Art Museums Wager Paintings on Super Bowl Outcome
Added on Jan 28, 2011 by Jack Thurman in
The NFL will never admit it, but Super Bowl betting is the primary reason for the game’s monumental success over the years. And it’s not just limited to office pools or even sportsbook patrons–the Super Bowl and betting are so inextricably linked that even the most unlikely sources are getting in on the ‘action’. Even art museums are ‘putting a little something on the line just to make the game more interesting’ this year. More specifically, an art museum in Pittsburgh has a bet with one in Milwaukee with the loan of a prized painting on the line.
As the New York Times art blog put it, “Impressionism and the Super Bowl might seem like strange bedfellows” but that’s exactly what’s at stake between Pittsburgh’s Carnegie Museum of Art and the Milwaukee Art Museum (the Times can’t resist pointing out that Green Bay has no art museum…well, unless you count stores that airbrush t-shirts). If Green Bay wins, the Carnegie will send Pierre Renoir’s “Bathers with a Crab” (pictured) to Milwaukee on loan. If the Steelers win, the Milwaukee Museum will loan out Gustave Caillebotte’s “Boating on the Yerres.”

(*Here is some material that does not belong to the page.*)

When VAu2 (space group P6/mmm, no. 191) (with the lattice vectors of NbAu2) is calculated with optB86b-vdW (remark: doubtful: a missing or small moment may come from starting with too little spin, or none), the density of states within about 0.2 eV of the Fermi level is 0.808 states/eV per atom, the mean Fermi velocity is 2.755 10⁵ m/s and the largest spin moment on one atom is 0.000 μB.

When KAg2PSe4 (space group I222) (on the lattice of KAu2PSe4) is calculated with PBEsol, the electron effective mass is 0.88 m_e.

The Milwaukee Museum’s director Daniel Keegan issued a statement bidding a presumptive welcome to the Renoir, noting that he was looking forward to putting it on display “where the public can enjoy it and be reminded of the superiority of the Green Bay Packers.”

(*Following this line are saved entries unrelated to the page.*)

L21 Ru2MnGa | DFT-LDA | a-axis lattice constant 5.863 angstrom [experiment: a = 5.992 Å (L21, 298 K)]
wolframite-type NiWO4 | PBEsol+U, on the crystal relaxed again in that, with a U of 6.2 eV on Ni and 6.2 eV on W (remark: the highest of several in any direction) | LO phonon frequency at Γ 885 cm-1
hexagonal BaV6O11 [P6_3/mmc, hexagonal] | r2SCANh | magnetization M 0.56 μB/atom
cooperite (PtS) | r2SCAN+D3 | computed direct band gap 0.83 eV [experiment: optical gap = 0.8 eV (298 K)]
ferroelectric NaNO2, at the r2SCAN geometry | RPA (remark: Reuss's bound; only a stand-in for this quantity) | bulk elastic modulus 29 GPa [experiment: bulk modulus = 21.9 GPa (single crystal, diamond-anvil single-crystal XRD)]
ceria (CeO2) [Fm-3m], on the r2SCAN structure | B3LYP | computed bandgap energy 3.77 eV [experiment: optical gap = 3.25 eV (from O 2p to Ce 4f states, at an unstated temperature, by diffuse reflectance)]
Heusler Ru2MnGe | r²SCAN | formation energy per atom -0.34 eV atom⁻¹
Rb2ZrF6 [P-3m1] | rev-vdW-DF2 (remark: without LO-TO splitting) | highest Γ-point phonon frequency 564 cm-1
rocksalt PbTe | PBE+D3 (remark: of the electrons alone, at long wavelengths) | optical index n 5.32 | refractive index anisotropy (Δn) 0.000 [experiment: refractive index = 5.64 (infrared)]
YRh2 [Fd-3m] | HSE | volume per atom 17.4 Å³ per atom [experiment: volume = 17.49 Å³/atom (diffraction)]
rhombohedral Sb | PBE+D3 | bulk elastic modulus 46 GPa [experiment: bulk modulus = 38.3 GPa (298 K)]
corundum-type Cr2O3 | GGA-PBEsol | elastic tensor component C33 352 GPa | elastic tensor component C44 153 GPa | elastic tensor component C66 83.1 GPa [experiment: C33 = 362 GPa (single crystal), C44 = 159 GPa (eskolaite, 298 K)]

Carnegie Museum director Lynn Zelevansky responded by taking the high road:
“In Pittsburgh, we believe trash talk is bad form. We let the excellence of our football team, and our collection, speak for itself.”
Of course if the Carnegie director really knew what she was doing, she’d insist on getting the +2′ points with the Steelers to reflect the current consensus betting line on the Super Bowl. Guess they didn’t teach that in her graduate art program.